Integrations#

It is easy to integrate Coiled with different systems including

  • Developer environments like cloud notebooks and IDEs

  • Production systems like Airflow/Prefect/Dagster/Cron/Jenkins

  • CI/CD systems like GitHub Actions

  • … and much more

This is because Coiled is API-first, primarily being driven through its Python interface

import coiled
cluster = coiled.Cluster(...)

This means that Coiled can be invoked from anywhere that runs Python. Coiled feels more like using a library (like pandas or numpy) than it feels like using a platform (like Databricks or Kubernetes).

Example: Cloud Notebooks#

It is easy to integrate Coiled to your favorite cloud notebook provider. These are the same steps you would do locally.

  1. Install the coiled Python library

    pip install coiled
    
  2. Authenticate your cloud notebook environment with Coiled

    coiled login
    

    This stores an API token in your notebook’s persistent drive

  3. Use Coiled in your notebook

    import coiled
    
    cluster = coiled.Cluster(...)
    

Your software packages and cloud credentials will be copied from your cloud notebook environment and replicated on the remote machines.

Users familiar with Coiled will notice that this process is identical to the process to use Coiled from a personal laptop. There’s no difference to using Coiled in different locations (cloud, local, HPC) or development environments (notebooks, VS Code, workflow managers).

Example: AWS Lambda#

As an example, let’s say that you want to integrate Coiled with AWS Lambda to augment your Lambda functions with larger cloud hardware (Lambda jobs are constrained in their available hardware)

You start with your normal AWS Lambda Python script

def lambda_handler(event, context):
    # List filenames to process
    filenames = event.get('filenames')

    # Process all filenames (This is slow and runs out of memory sometimes)
    results = []
    for filename in filenames:
        data = load(filename)
        result = process(data)
        results.append(result)

    # Return a response
    return {
        'statusCode': 200,
        'body': results,
        })
    }

Because we have access to Python in this Lambda function we can invoke Coiled, asking for more and larger hardware

def lambda_handler(event, context):
    # List filenames to process
    filenames = event.get('filenames')

    # Ask for larger machines
    cluster = coiled.Cluster(worker_memory="512 GiB")
    client = cluster.get_client()

    # Process all files on these larger machines, gather results back
    def compute(filename):
        data = load(filename)
        return process(data)

    tasks = client.map(compute, filenames)
    results = client.gather(tasks)

    # Return a response
    return {
        'statusCode': 200,
        'body': results,
        })
    }

This pattern is common. We use Coiled together with existing production systems to augment those systems with greater scale on the cloud. There are a few common questions with these systems:

  • Q: How do I set a Coiled API key?
    A: You can set an API key with the environment variable DASK_COILED__TOKEN

  • Q: How do I specify a production software environment for the Coiled workers?
    A: You’ve already set a production software environment in the location where you’re invoking the Coiled cluster (like the AWS Lambda environment above). Coiled will replicate that exact locked down environment on the remote machines automatically.

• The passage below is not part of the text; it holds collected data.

Compound  Symmetry  Case  Functional  Remark  Result
Ta2B on H-terminated diamond(110)  -  -  ML-r²SCAN with HSE06 band edges  this method failed a lab check  n-type barrier height 4.82 eV
Cu4Pt9Al27  C2/m  (010) slab  ML-r2SCAN meta-GGA  -  WF 4.54 eV
Cu3Au (111)–WSi-terminated W5Si3 (110) interface  -  -  ML-r²SCAN+rVV10  this method failed a lab check  interface separation energy 3.58 J m-2
C  P63/mmc  La in dilute solid solution  ML-r²SCAN+rVV10  -  impurity solution energy relative to its pure element 6.91 eV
| compound | space group | case | method | remark | result |
|---|---|---|---|---|---|
| AlF3(01-12) on Cu2ZnSnS4(100) | - | - | ML-r2SCAN+rVV10 with HSE06 band edges | - | valence-band offset (film minus the substrate) -6.12 eV |
| BaLi2CuH2C2O8 | P-1 | Li and Cu on each other's sites, charge: 0 | ML-DFT-r2SCAN | - | E_f (close antisite pair) 0.96 eV |
| orthorhombic Sc2TePo2 | Fddd | (013)-oriented surface | ML-DFT-r2SCAN | - | ionisation energy 4.82 eV |
| (NH4)4HgBr6 | P4/mnc | (001) surface | ML-r2SCAN+rVV10 | - | ionisation energy 6.50 eV |
| Al4CrIn2CuAu2 | P-4m2 | - | ML-DFT-r2SCAN | - | enthalpy of formation -0.21 eV atom⁻¹ |
| amorphous In73Sc14W10Sn3 oxide | - | - | ML-r2SCAN+rVV10 | a learned potential made the glass | E_form -2.12 eV atom⁻¹ |
| orthorhombic NaCa2AsF10 | Cmcm | - | ML-DFT-r2SCAN | - | enthalpy of formation -3.18 eV atom⁻¹ |
| cubic Rb2GeF6 | Fm-3m | point defect F_i | ML-r2SCAN with HSE06 band edges | further charges may be stable | donor level (+1/0) above Ev 1.16 eV |
| amorphous Zr68Hf32 oxynitride with 22% N | - | - | ML-r2SCAN with HSE06's shift | a learned potential made the glass; this method failed a lab check | predicted Eg (Tauc) 3.62 eV |
| Nb3Sn on a Ga2AsP(110) substrate | - | - | ML-DFT-r2SCAN | - | interface energy 0.54 J/m² |
| AgSn2SeS3 | R-3m | - | ML-DFT-r2SCAN | - | enthalpy of formation -0.40 eV atom⁻¹ |
| triclinic K2ZrScAg3F12 | P-1 | - | ML-DFT-r2SCAN | - | bulk elastic modulus 39.6 GPa |
| junction between Si0.75Ge0.21875Sn0.03125 and Si1−xGex (x = 0.25), pseudomorphic on Si0.1875Ge0.8125(001) | - | - | ML-HSE06 + SOC | this method failed a lab check | conduction-band offset (second layer minus the first layer) -0.05 eV |
| Si-Zr-Al-O-N glass (cation ratio Si:Zr:Al = 60:23:17, N/(N+O) = 0.1) | - | - | ML-r2SCAN with HSE06's shift | a learned potential made the glass; this method failed a lab check | predicted Eg (Tauc) 4.92 eV |
| cubic CAs | F-43m | - | ML-DFT-HSE06 | - | ion-clamped dielectric constant 7.49 |
| orthorhombic W2SiO6 | Fddd | (100)-oriented surface | an ML model of the study of adsorption in HSE06 (starting from r2SCAN+rVV10's structures) | - | adsorption energy E_ads of CO calculated with the HSE06 hybrid functional -1.21 eV |
| monoclinic Zn3Be3Se4S2 | Cm | at T = 300 K | ML-DFT-r2SCAN | - | lattice thermal conductivity κ_pure of isotopically pure material 16.9 W m⁻¹ K⁻¹ |
| Pd6Zn5 | I4/mmm | (112) surface | ML-RPBE | - | E_ads(N) from RPBE 1.48 eV |
| Nd3AlSe6 | Cmc21 | - | ML-HSEsol | - | static relative permittivity 12.6 |
| Si0.5C0.074N0.426:H glass (6 at.% H, 2.392 g/cm3) | - | - | ML-DFT-r2SCAN | a learned potential made the glass | low-frequency dielectric constant 8.6 |
| tetragonal TaCu | P4/mmm | - | ML-r2SCAN, quasi-harmonic to first order | - | r²SCAN orientation-averaged coefficient of linear thermal expansion at 300 K 8.8 ppm/K |
| orthorhombic Ta3N2 | Immm | point defect V_N^0, N-rich growth conditions | ML-DFT-r2SCAN | - | formation enthalpy 2.47 eV |
| orthorhombic RbSnBi | Pnma | - | ML-DFT-r2SCAN | - | static relative permittivity 12.5 |
| junction between In0.6875Ga0.3125As0.5P0.5 and HgxMg1−xS (x = 0.625), pseudomorphic on GaSb(110) | - | - | ML-HSE06 + SOC | this method failed a lab check | valence-band offset (first layer minus the second layer) 0.83 eV |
According to ML-r2SCAN, amorphous Bi66Mo25Hf9 oxide (remark: a learned potential made the glass) has a static dielectric constant ε0 of 24.

At the ML-r2SCAN level, amorphous Mg25Zn61Si8O6 at 2.915 g/cm³ (remark: a learned potential made the glass) shows a static dielectric constant ε0 of 18.

At the ML-r2SCAN level, Ti₀.₄₇Hf₀.₄₂Al₀.₁₁O₁.₉₄ glass (remark: a learned potential made the glass) shows a static dielectric constant ε0 of 22.

According to ML-r2SCAN, H₀.₅₁Si₀.₂₇O₀.₁₂N₀.₁ glass (ρ = 1.978 g/cm³) (remark: a learned potential made the glass) has a static dielectric constant ε0 of 5.2.

At the ML-r2SCAN level, amorphous In55Si34Zr11 oxide (remark: a learned potential made the glass) shows a static dielectric constant ε0 of 12.

At the ML-r2SCAN level, Al₀.₄₅Hf₀.₃₉Zr₀.₁₆O₁.₇₈ glass (remark: a learned potential made the glass) shows a static dielectric constant ε0 of 15.

At the ML-r2SCAN level, Hf₀.₇₃Bi₀.₁₄Si₀.₁₃O₁.₉₃ glass (remark: a learned potential made the glass) shows a static dielectric constant ε0 of 18.

At the ML-r2SCAN level, zinc indium gallium oxide glass (In/(Zn+In+Ga) = 0.37, Ga/(Zn+In+Ga) = 0.24) (remark: a learned potential made the glass) shows a static dielectric constant ε0 of 14.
Q: What does ML-r2SCAN meta-GGA give for tetragonal MnAu4Ga2 (I4/mmm)?
A: The plasma frequency is 6.0 eV.

Q: What does ML-r²SCAN+rVV10 give for TaVO5(100) with a TiIr3(100) overlayer (remark: this method failed a lab check)?
A: The work of separation (WoS) is 1.6 J m⁻².

Q: What does ML-r2SCAN meta-GGA give for a Mn3In gate electrode on a-SiO2 (remark: a learned potential made the glass)?
A: The unrelaxed work of separation is 0.1 J m⁻².

Task: estimate the ML-r2SCAN meta-GGA result for trigonal PdVSe4 (P-3m1).
Answer: bulk modulus 35 GPa

Task: estimate the ML-r2SCAN meta-GGA result for amorphous Al18.8Ta12.3La7.3O45.7N16 (remark: a learned potential made the glass).
Answer: energy of formation -2.6 eV atom⁻¹

Task: estimate the ML-r²SCAN+rVV10 result for monoclinic C6H4Au2Cl6N2O2 (C2/c).
Answer: me* 5 mₑ

Q: What does ML-DD-RSH-CAM give for the Mn_S defect in rhombohedral Ni2MnS3 (R3m) (remark: further charges may be stable)?
A: The transition level ε(0/-) measured from the VBM is 1.1 eV.

Q: What does ML-r²SCAN+rVV10 give for monoclinic Cs2BaMo2O8 (Cm)?
A: The bulk modulus is 35 GPa.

Neural-network predictions for real and hypothetical materials:

Task: estimate the ML-r²SCAN+rVV10 result for glassy 74TiO2-26GeO2 (mol%) (remark: a learned potential made the glass).
Answer: Young's modulus 100 GPa

Task: estimate the ML-DFT (r2SCAN) result for a-Ni41Mo40La13P6 (remark: a learned potential made the glass; the modulus is about 15% above a fully relaxed glass's).
Answer: Young's modulus 102 GPa

Task: estimate the ML-r²SCAN with HSE06's shift result for glassy 82Al2O3-18Ta2O5 (mol%) (remark: a learned potential made the glass; this method failed a lab check).
Answer: estimated Tauc gap 5.11 eV

Task: estimate the ML-r²SCAN with HSE06 band edges result for the CdSe(0001)–Lu5Si3 interface (remark: this method failed a lab check).
Answer: electron barrier -0.56 eV

Task: estimate the ML-DFT (r2SCAN) result for Ti5ZnSi4 in P-31m, no. 162.
Answer: shear modulus 89 GPa

Q: What does ML-DFT (r2SCAN) give for glassy Zr52N27Pd11Hf10 (remark: a learned potential made the glass)?
A: The density is 7.91 g/cm³.

Task: estimate the ML-DFT (r2SCAN) result for the Ti3Nb3Sn2 (001) surface in Pmm2, no. 25.
Answer: surface energy 1.83 J/m²

Task: estimate the ML-r²SCAN+U result for SrMn8Zn2Cr6O21 in P3, no. 143.
Answer: mean linear thermal expansion at 300 K 7.7 ppm/K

# Properties predicted by machine learning for possibly hypothetical materials

ML-r²SCAN run on RbPb2I5 (No. 140) finished: m_h* = 1.47 m₀
ML-r2SCAN+rVV10 run on C8H8K2O8Zn (No. 15) finished: m_h* = 16.6 m₀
At the ML-r²SCAN level, amorphous Si52Al31Sr17 oxynitride with 21% N (remark: a learned potential made the glass) shows a formation energy of -2.64 eV/atom.

At the ML-r2SCAN+rVV10 with HSE06 band edges level, a film of hexagonal LiO (10-10) on tetragonal CuGaS2 (110) shows a valence offset (film less substrate) of 0.30 eV.

At the ML-r²SCAN level, the (110) facet of MgAg2Ga intermetallic (space group No. 225) shows a work function of 4.30 eV.

At the ML-r2SCAN+rVV10 level, Cu (001) bonded to B-terminated HfB2 (0001) (remark: this method failed a lab check) shows a work of separation of 4.21 J/m².

According to ML-r2SCAN+rVV10, CdZnGe2As4 (space group I-42m) has an energy of formation of -0.12 eV per atom.

According to ML-HSE06 + spin-orbit coupling, In0.5Ga0.5As/InP0.8125Sb0.1875 on InP(110) (remark: this method failed a lab check) has a hole barrier from the first layer into the second of -0.05 eV.

According to ML-HSE06 + spin-orbit coupling, a Cd0.5Mg0.5Se0.75Te0.25/In0.625Al0.375P0.375Sb0.625 heterostructure, (001) orientation, at the in-plane lattice constant of InAs (remark: this method failed a lab check) has an electron barrier from the first layer into the second of 0.16 eV.

According to ML-r2SCAN+rVV10, amorphous Y51Zr32Cu17 oxide (remark: a learned potential made the glass) has a density of 5.37 g/cm³.

At the ML-r2SCAN+rVV10 level, monolayer BiOBr on TiC(100) shows a unrelaxed work of separation of 0.33 J/m².

At the ML model of a calculation of effective masses (r2SCAN on HSE06's structure, without spin-orbit coupling) level, radium strontium niobium oxide (RaSr2Nb2O8) (space group No. 166) shows a mean hole mass of 3.5 mₑ.

According to ML-r2SCAN+rVV10, Ag0.12Se0.88 glass (remark: a learned potential made the glass) has a density of 4.95 g/cm³.

At the ML-r2SCAN+rVV10 level, monolayer ZrS2 on Ag(110) shows a unrelaxed work of separation of 0.92 J/m².

At the ML-r2SCAN+rVV10 with HSE06 band edges level, a film of orthorhombic Gd3NbO7 (111) on cubic C (100) (remark: 4f levels left out) shows a valence offset (film less substrate) of -1.74 eV.

At the ML-r²SCAN level, the (10-10) facet of Ti6SiBi2 (space group No. 189) shows a surface energy of 1.30 J/m².

At the ML-r2SCAN with HSE06's shift level, amorphous Y68Hf24Ti8 oxide (remark: a learned potential made the glass; this method failed a lab check) shows a predicted Tauc gap of 4.65 eV.

At the ML-r²SCAN level, Al2O3 with a Mn3In metal gate (remark: a learned potential made the glass; this method failed a lab check) shows an effective work function of 4.23 eV.

At the ML-r²SCAN level, RbBaSnTaO6 (space group No. 2) (remark: without LO-TO splitting) shows a top optical phonon of 832 cm⁻¹.

According to ML-r2SCAN+rVV10, SnS2 monolayer on a CoSi2 (111) electrode has a unrelaxed work of separation of 0.90 J/m².

At the ML-r²SCAN level, a dilute As solute in Au (gold) shows a heat of solution from its element of 0.94 eV.

According to ML-r2SCAN+rVV10, tetragonal ZnGeAs2 (100) on monoclinic BiVO4 (11-1), lattice match 2 (remark: this method failed a lab check) has a work of separation of 0.66 J/m².

According to ML-r²SCAN, MgSrSiO4 (space group No. 60) has an electronic permittivity of 2.84.

According to ML-r2SCAN+rVV10, Zr0.73Ta0.27O2.135 glass (remark: a learned potential made the glass) has a Young's modulus of 127 GPa.

At the ML-HSE06 level, Ac4AsS3 (space group C2/m) shows a predicted band gap of 0.00 eV.

At the ML-HSE06 + spin-orbit coupling level, a GaAsP (87.5% P)/AlGaP (31.25% Al) heterostructure, (001) orientation, at the in-plane lattice constant of GaAs (remark: this method failed a lab check) shows a hole barrier from the first layer into the second of 0.23 eV.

At the ML-r2SCAN+rVV10 level, I₂In₂O₁₀Zn [R3] shows a formation energy per atom of -0.98 eV atom⁻¹. At the ML-r2SCAN level, Ag₂Ga₁₃Pt₁₀Sn₄ [Fmmm] shows a formation energy per atom of -0.47 eV atom⁻¹. At the ML-r2SCAN level, VZnMnGa [F-43m] shows a formation energy per atom of -0.18 eV atom⁻¹. According to ML-r2SCAN, B₈HfNiRh₂Ti [Pm] has a formation energy per atom of -0.55 eV atom⁻¹. At the ML-r2SCAN level, Fe₄PdZn₅ [P4/mmm] shows a formation energy per atom of -0.08 eV atom⁻¹. According to ML-r2SCAN, Ag₇Ir₃ [Cmmm] has a formation energy per atom of 0.16 eV atom⁻¹. According to ML-r2SCAN+U, NiO₄ZnZr [P1̄] has a formation energy per atom of -2.41 eV atom⁻¹. At the ML-HSE06 level, CsSbSn [P3m1] shows a formation energy per atom of -0.39 eV atom⁻¹.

Si-Al-H glass (30 at.% Al and 25 at.% H, balance Si, density 2.269 g/cm³); ML-r2SCAN+rVV10 (remark: a learned potential made the glass); E-modulus: 99 GPa
As-Se-Ge-Te glass (36 at.% Se, 14 at.% Ge and 8 at.% Te, balance As); ML-r2SCAN+D3 (remark: a learned potential made the glass); energy of formation: 0.0 eV per atom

# Approximate values from a learned model for possibly hypothetical materials

Calculations on Ni and Zn on each other's sites in MgNi4Zn8 (I4/mmm) (charge: 0) with ML-r2SCAN meta-GGA yield an energy cost of swapping two nearby atoms of 0.35 eV. With ML-r2SCAN meta-GGA, we obtain for Ga₃Pd₁₂Sb (Pmmm) a predicted band gap of 0.00 eV.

Estimates, from a fitted model

# ML-estimated Debye temperature [K]; ML-estimated volume per atom [Å³]; ML-estimated bulk modulus [GPa]; ML-estimated ΔH_f [eV/atom]
FeH₁₂Sb₂C₆Cl₆O₁₂, 232 14.0 13 -0.84
Sn₀.₁Te₀.₁₈Pb₀.₈₂Se₀.₉, 163 29 42 -0.45
NdMn4Ge8, 369 16.3 100 -0.29
V12Fe3Pt, 474 13.3 200 -0.20
TaCsS₃, 171 28 24 -1.32
Cmcm NbNiTe5, 181 26 42 -0.35
MnCuP₀.₃₉As₀.₆₁, 294 14.4 80 -0.26
P0.91Nb0.09, 374 18.7 43 -0.25
Nb2SnB, 385 15.9 170 -0.49
WPd3, 337 14.6 230 -0.07
P6/mmm HfAlNi₄, 388 12.8 190 -0.54
Mn₃Ir₀.₅₇Co₀.₄₃Si, 453 12.8 140 -0.31
Ce2Sn5Re3, 228 22 110 -0.37
P4/mmm BaNaFe₄As₄, 284 19.1 64 -0.47
Pr(Bi3Os)4, 166 26 80 -0.02
Zr₄Al₂O, 374 17.6 140 -1.20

Estimates, from a fitted model

# ML-estimated thermal conductivity [W/(cm K)]; ML-estimated Young modulus [GPa]; ML-estimated rigidity [GPa]; ML-estimated average volume per atom [Å³]
GaScO3 = 0.12 237 90 10.99
Al2SiS = 0.13 91 36 21.3
Re0.995Se0.005Al2 = 0.27 288 120 14.44
CaFe2As1.89P0.11 = 0.029 72 28 17.06
InAsSe3 = 0.009 38.6 15 25.1
Gd3AlO6 [Cmc21] = 0.030 172 67 13.66
SiAg2HgS4 [I-4] = 0.0040 46.9 17 22.0
KY(CrO4)2 = 0.036 61 23 14.67
Sm2GeNCl3O2 = 0.018 78 31 18.84
HEuO2 [R-3m] = 0.052 108 41 11.83
Ti4LiSb2 [I4/mcm] = 0.033 119 47 18.22
Cu2GeO3 = 0.026 68 26 12.28
Cs0.6Rb0.4F = 0.0079 29.9 11 25.1
Ba2Tb3In7Pt5 = 0.16 91 34 23.7
Nb2FeS4 = 0.030 137 55 17.03
Mg0.2Pb0.8O1.968 = 0.061 143 55 13.07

  • Q: How do I ensure Coiled has the right permissions to access my data?
    A: If your data is stored on cloud storage then Coiled will replicate the credentials in the hosting environment (AWS Lambda in this case) and forward those credentials to the workers.

    If your permissions depend on environment variables (common with databases like Snowflake for example) you can send those to the workers with the coiled.Cluster.send_private_envs method.

Conclusion#

Coiled integrations are easy because Coiled operates as just a Python API. In this way Coiled feels more like a library like pandas or numpy rather than a platform like Databricks or Kubernetes. Coiled is designed to be used anywhere you can run Python.

So in most cases the answer to the question of “Can I integrate Coiled with X” is “yes, just import coiled in that system and go.”